Update (23.01.2017): We now understand that a police file was submitted to the Crown Prosecution Service in order that a charging decision could be made. It has now been concluded that there is insufficient evidence to give rise to a realistic prospect of a conviction – there will be no further action taken by the Metropolitan Police Service in this case.

Update: information is that the police “Advice File” has now been submitted to the Crown Prosecution Service in relation to this matter – 30/11/2016


Tory opposition group leader Cllr Hall presented the petition ‘Don’t Force Communities out of Wealdstone’ at the Harrow Council meeting on 25 February 2016.
The petition said that the council plans for a new Civic Centre in Wealdstone at the site of the Peel House car park could force out a community banqueting hall (Premier Banqueting ) etc and undermine local businesses.
Cllr Hall said: “It will damage the entire Wealdstone business community”  (i.e. including her own business in the area as well – therefore, the conflict of interest in presenting and supporting the petition)!
The petition was debated at the council meeting but Cllr Hall who has a shop, business interest, in Wealdstone did not declare the pecuniary interest* and remained present during the debate, despite  that non-declaration of pecuniary interest is a criminal offence. Successful prosecutions can result in a fine of £5000 and disqualification for five years from the local council and from other local authorities (page 24).
{The minutes of the council meeting on 25 February 2016 show that Councillor Hall declared only a non-pecuniary interestitem 4(a) under section 143 of the minutes – and debate was held on the content of the petition submitted by Cllr Hall – 145a (i) (ii)}
(* Agenda of the council meetings give councillors an opportunity to declare an interest early in a meeting. Councillors must abide by the rules of disclosure to declare “disclosable pecuniary interests” (page 23) or “DPIs” that include the councillor’s employment, ownership of land, and business interests while other interests are usually non-pecuniary or personal interests. In the case of the pecuniary interest in an agenda item, a councillor would leave the meeting when that item is discussed to give the public confidence in the council’s decision making)
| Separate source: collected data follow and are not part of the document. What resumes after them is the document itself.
Computed values

formula	symmetry	system	theory	remark	result	expt.
NbWZr2S8	P3m1, #156	pressure: 1.5 GPa	rVV10	-	average volume per atom 20.4 Å³ per atom	-
B-tantalum pentoxide	C2/c, #15	(001) in-plane biaxial strain of +1.5%, no out-of-plane cell relaxation	PBEsol	-	energy relative to the unstrained structure 4.891 meV atom⁻¹; mean biaxial stress (tension positive) 5.029 GPa	-
rhombohedral S	R-3	-	DD-r2SCANH	-	strong-absorption onset (α = 10 μm⁻¹) 4.920 eV; reflectivity R(λ = 589 nm) 15.27 %; n at 589 nm 2.283; imaginary refractive index (589 nm) 0.000; n at 193 nm 2.564; imaginary refractive index (193 nm) 1.427	S (α, orthorhombic, Fddd): refractive index 2.0377 (at 589 nm, orthorhombic)
CuGeSiP3	Cm, #8	(100) biaxial strain, ε = -2.25%	r²SCAN	-	a-axis lattice constant 6.568 angstrom; unit-cell edge length b 10.96 angstrom; unit-cell parameter c 6.314 angstrom; D_calc 3.977 g/cm^3; mean distance to the closest neighbouring atom 2.220 angstrom; minimum first-shell distance around Ge 2.250 angstrom	-
WAs	Pnma, #62	-	PET-OMAD-S (machine-learned potential)	-	average volume per atom 16.0 Å³ per atom	-
K7In5Sb4O16	P2, #3	-	HSE06	doubtful	hole effective mass (harmonic mean over directions) 1.025 m_e	-
ScTiPbN	P-3m1, #164	P-3m1 configuration, 0% heteroatomic pairs	TM	-	average DOS within approximately ±0.4 eV of the Fermi level 0.489 states/eV per atom	-
ordered CsAl0.5Ga0.5C2O6	P-1, #2	+2% strain along [100], no Poisson relaxation	mBJ	-	calculated bandgap energy 6.31 eV	-
GaAlBSb3	Cc, #9	P1 configuration, 71% heteroatomic pairs	r²SCAN	-	calculated bandgap energy 0.79 eV	-
C5N4	R3c	+4.5% shear strain between [1-100] and [11-20]	r2SCAN+D3(BJ)	doubtful	hole effective mass (harmonic mean over directions) 2.706 m_e	-
ordered Sc2Ta0.5Nb0.5Co3	I4/mmm, #139	-	PBEsol	-	polycrystalline transverse sound velocity 2.732 km s⁻¹; Debye temperature (elastic) 373.3 K	-
Li2TaO3	Immm, #71	-	MACE-MPA-0 (machine-learned potential)	without LO-TO splitting	ω_max(Γ) 564 cm⁻¹	-
KB2SbO6	R-3, #148	-	optB88-vdW	-	calculated direct gap Eg,dir 3.276 eV	-
SnBeS2	R-3m, #166	pressure: 1.5 GPa	r²SCAN	-	a-axis lattice constant 3.561 angstrom; unit-cell parameter c 19.22 angstrom; D_calc 4.528 g/cm^3; mean distance to the closest neighbouring atom 2.505 angstrom	-
TiZrCN	P4mm, #99	-	OFR2	-	reflectivity R(λ = 589 nm) 33.88 %; n at 589 nm 2.412; imaginary refractive index (589 nm) 1.717; n at 193 nm 2.018; imaginary refractive index (193 nm) 1.973	-
chromium sulfide chloride	P3m1, #156	pressure: 2 GPa	r2SCAN+rVV10	-	average volume per atom 18.6 Å³ per atom	-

Alongside Cllr Hall being under police investigation, the implications are:
Since the council had decided to move to Wealdstone and acquire the Premier Banqueting premises (through a commercial deal), does the active protest by Cllr Hall against these decisions and her support for the petition  disadvantage the council in acquiring the premises and negotiating a price – and does all this constitute a breach of the councillors code of conduct that requires the councillors not to endanger council’s interests, including its financial interest.
The politicisation of this matter seemingly made the owner of the Premier House to look somewhere else and now a third party is negotiating with the owners of Premier House, with a view to buying the property.
Therefore, the council could finish up paying far more for the property than whatever was previously negotiated, either in matching the price offered by the new bidder or eventually buying the property from the new buyer – a financial loss to the council in any case (taxpayers money).
Did Cllr Hall fail to safeguard the financial interest of the council in this case – another potential reason for the breach of the councillors code of conduct.